Hashima Island: for some a story of progress and sacrifice, for others, of violence and death

The second image that sticks with me from our recent Nagasaki pilgrimage of pain and hope is this one.  This is not a movie set.  A short boat ride from Nagasaki is Hashima Island.  Here, Mitsubishi Industries established one of the most productive coal-mining operations in Japanese history.

During our tour, the guide placed Hashima within the story of Japan’s history of industrialization—a story of hard work and sacrifice.  Yet she did not focus on two realities: First, the relationship of Hashima’s coal to Japan’s manufacturing of munitions and war materials during World War II.  Second, the estimated 500 Koreans who were forced to work on Hashima.  A number drowned trying to escape.
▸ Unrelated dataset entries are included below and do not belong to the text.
Computed values

Within PBEsol+D3, In substituting for Mg in MgZn2S2Se (Cm) (1 in 6) (remark: doubtful: the moment doesn't fit the electron count, so bands are partly filled on this k-mesh) is found to have a total spin moment ms of the cell of 0.889 Bohr magnetons and a highest spin magnetic moment among all atomic sites of 0.278 Bohr magnetons.
Within r²SCAN, a Sb dopant on a S site (site 1 of 4) in Hg3Zn3S4Se2 (Pmm2, no. 25) (1 out of 8) (remark: doubtful: the moment doesn't fit the electron count, so bands are partly filled on this k-mesh) is found to have a total spin moment ms of the cell of 0.501 Bohr magnetons and a highest spin magnetic moment among all atomic sites of 0.117 Bohr magnetons.
A W dopant on a Nb site in NbV2Al (Fm-3m, no. 225) (1 out of 8) was studied in SCAN+rVV10, where its total spin moment ms of the cell equals 0.960 Bohr magnetons and its highest spin magnetic moment among all atomic sites equals 2.042 Bohr magnetons.
Within WC, a Co dopant on a Ge site (6-fold site) in titanite-type CaGe2O5 (C2/c, no. 15) (1 out of 8) is found to have a total spin moment ms of the cell of 1 Bohr magnetons and a highest spin magnetic moment among all atomic sites of 0.600 Bohr magnetons.
Within r²SCAN, a N dopant on an O site (5-fold site) in STO (Imma, no. 74) (16.7% N substitution) is found to have a total spin moment ms of the cell of 1 Bohr magnetons and a highest spin magnetic moment among all atomic sites of 0.678 Bohr magnetons.
Within MVS, a Pd dopant on a Ca site in brownmillerite dicalcium aluminate (25% Pd substitution) is found to have a total spin moment ms of the cell of 1.999 Bohr magnetons and a highest spin magnetic moment among all atomic sites of 1.443 Bohr magnetons.
An Ir dopant on a Nb site in potassium niobate (Pm, no. 6) (1 out of 6) was studied in GGA-PBEsol, where its total spin moment ms of the cell equals 2 Bohr magnetons and its highest spin magnetic moment among all atomic sites equals 0.824 Bohr magnetons.
Bi substituting for S (site 2 of 2) in SiS2 (P21/c) (1 in 24) was studied in LDA, where its total spin moment ms of the cell equals 1 Bohr magnetons and its highest spin magnetic moment among all atomic sites equals 0.633 Bohr magnetons.
A Sb dopant on a Te site in YSiTe3 (P-31m, no. 162) (1 out of 18) was studied in LDA, where its total spin moment ms of the cell equals 1 Bohr magnetons and its highest spin magnetic moment among all atomic sites equals 0.521 Bohr magnetons.
A neutral Zn vacancy in Zn2Ga3AlO8 (R-3m) (28-atom cell) was studied in GGA-PBEsol, where its total spin moment ms of the cell equals 2 Bohr magnetons and its highest spin magnetic moment among all atomic sites equals 0.423 Bohr magnetons.
An Ir dopant on a Pd site in Cs2PdSb2 (C2/c, no. 15) (1 out of 6) was studied in TM, where its total spin moment ms of the cell equals 1 Bohr magnetons and its highest spin magnetic moment among all atomic sites equals 0.550 Bohr magnetons.
Au substituting for Pt (site 1 of 4) in Sc2Pt9Ni (P4/mmm) (1 in 18) was studied in GGA-PBEsol (remark: doubtful), where its total spin moment ms of the cell equals 1.147 Bohr magnetons and its highest spin magnetic moment among all atomic sites equals 0.333 Bohr magnetons.
Within HLE16, neutral Cu on the Se site (site 2 of 2) in YScCu2O2Se2 (P4mm, no. 99) (supercell of 32 atoms) is found to have a total spin moment ms of the cell of 0.998 Bohr magnetons and a highest spin magnetic moment among all atomic sites of 0.180 Bohr magnetons.
Within GGA-PBEsol, a Sn dopant on a Bi site in bismuth ferrite (R-3, no. 148) (1 out of 8) is found to have a total spin moment ms of the cell of 1 Bohr magnetons and a highest spin magnetic moment among all atomic sites of 3.655 Bohr magnetons.
Within r²SCAN+rVV10, an Ag dopant on a Sn site in Ruddlesden-Popper barium orthostannate (1 out of 5) is found to have a total spin moment ms of the cell of 1 Bohr magnetons and a highest spin magnetic moment among all atomic sites of 0.338 Bohr magnetons.
A Br dopant on a S site (next to 2 Ba, 3 K and 1 Th) in K2BaThS4 (P2/m, no. 10) (1 out of 16) was studied in r²SCAN (remark: doubtful: the moment doesn't fit the electron count, so bands are partly filled on this k-mesh), where its total spin moment ms of the cell equals 0.667 Bohr magnetons and its highest spin magnetic moment among all atomic sites equals 0.057 Bohr magnetons.
A Mo dopant on a Cu site in delafossite LaCuO2 (1 out of 8) was studied in r²SCAN+rVV10, where its total spin moment ms of the cell equals 5 Bohr magnetons.
Within GGA-PBEsol, a Ni dopant on a Zn site (site 1 of 2) in MgCd3Zn2O6 (Cm, no. 8) (1 out of 4) (remark: doubtful: the moment doesn't fit the electron count, so bands are partly filled on this k-mesh) is found to have a total spin moment ms of the cell of 2.125 Bohr magnetons and a highest spin magnetic moment among all atomic sites of 1.536 Bohr magnetons.
A neutral Na monovacancy (site 2 of 2) in Na2ScAgCl6 (R3, no. 146) (supercell of 30 atoms) was studied in r²SCAN+D3(BJ)-ATM, where its total spin moment ms of the cell equals 1 Bohr magnetons and its highest spin magnetic moment among all atomic sites equals 0.253 Bohr magnetons.
Li substituting for Si in alpha-quartz SiO2 (P3221) (4.17% Li) was studied in GGA-PBEsol, where its total spin moment ms of the cell equals 3 Bohr magnetons and its highest spin magnetic moment among all atomic sites equals 0.510 Bohr magnetons.
An In dopant on a Zn site (site 2 of 2) in MgCdZnSe3 (P3m1, no. 156) (1 out of 6) was studied in MS0 (remark: doubtful: the moment doesn't fit the electron count, so bands are partly filled on this k-mesh), where its total spin moment ms of the cell equals 0.778 Bohr magnetons and its highest spin magnetic moment among all atomic sites equals 0.211 Bohr magnetons.
Within r²SCAN, P substituting for Si in Li4Mg2SiGe (Cmm2) (1 in 4) (remark: doubtful: the moment doesn't fit the electron count, so bands are partly filled on this k-mesh) is found to have a total spin moment ms of the cell of 0.778 Bohr magnetons and a highest spin magnetic moment among all atomic sites of 0.031 Bohr magnetons.
Within r²SCAN, a S dopant on an As site (next to 3 Al and 1 In) in In2Al2P3As (R3m, no. 160) (1 out of 6) (remark: doubtful) is found to have a total spin moment ms of the cell of 0.499 Bohr magnetons and a highest spin magnetic moment among all atomic sites of 0.046 Bohr magnetons.
A Ru dopant on a Ge site (6-fold site) in germanium nitride (I41/amd, no. 141) (1 out of 12) was studied in r²SCAN+rVV10, where its total spin moment ms of the cell equals 2 Bohr magnetons and its highest spin magnetic moment among all atomic sites equals 1.276 Bohr magnetons.
Ni substituting for Cu (site 1 of 2) in BeCu2SnSe4 (I-4) (1 in 8) was studied in TASK, where its total spin moment ms of the cell equals 1 Bohr magnetons and its highest spin magnetic moment among all atomic sites equals 0.905 Bohr magnetons.
Within OFR2, a Si dopant on an Al site (site 5 of 6) in InGaAl6N8 (P3m1, no. 156) (16.7% Si substitution) (remark: doubtful) is found to have a total spin moment ms of the cell of 0.358 Bohr magnetons and a highest spin magnetic moment among all atomic sites of 0.096 Bohr magnetons.
A neutral Cd monovacancy (site 2 of 2) in Mg2Cd2Zn3O7 (R3m, no. 160) (supercell of 42 atoms) was studied in GGA-PBEsol (remark: doubtful: the moment doesn't fit the electron count, so bands are partly filled on this k-mesh), where its total spin moment ms of the cell equals 1.76 Bohr magnetons and its highest spin magnetic moment among all atomic sites equals 0.383 Bohr magnetons.
A neutral O self-interstitial in Ba3Ti2MnO9 (P-3m1, no. 164) (supercell of 45 atoms) was studied in GGA-PBEsol, where its total spin moment ms of the cell equals 9 Bohr magnetons and its highest spin magnetic moment among all atomic sites equals 2.426 Bohr magnetons.
Within r²SCAN+D3(BJ), a Si dopant on an As site in FrRb2Ag3As2 (R-3m, no. 166) (1 out of 8) is found to have a total spin moment ms of the cell of 1 Bohr magnetons and a highest spin magnetic moment among all atomic sites of 0.191 Bohr magnetons.
A neutral C monovacancy in AgNCO (P21/m, no. 11) (supercell of 32 atoms) was studied in rVV10 (remark: doubtful: it relaxed to a cell whose proportions differ from the given one's by over 8%), where its total spin moment ms of the cell equals 2 Bohr magnetons and its highest spin magnetic moment among all atomic sites equals 0.451 Bohr magnetons.
A neutral Ge monovacancy in Li4Sr3Ge2N6 (C2/m, no. 12) (supercell of 45 atoms) was studied in DSH, where its total spin moment ms of the cell equals 4 Bohr magnetons.
A neutral Li interstitial in MnAt2 (C2/m) (36-atom cell) was studied in rVV10 (remark: doubtful), where its total spin moment ms of the cell equals 0.000 Bohr magnetons and its highest spin magnetic moment among all atomic sites equals 4.447 Bohr magnetons.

One survivor has said:  “The Island was a living hell. You could not dare to escape it because of high breakwaters and huge waves. By the end of the war, Koreans were involved in dangerous work and they were often vulnerable to violence of mine supervisors.”

Like many contested stories in places of deep conflict, Hashima is a sign of pride and sacrifice to some, but of enormous pain, injustice, and forgetfulness to others.  As some in our group journeyed as Korean and Japanese, we were challenged to ask:  How do we learn to tell the same story, and share the same pain?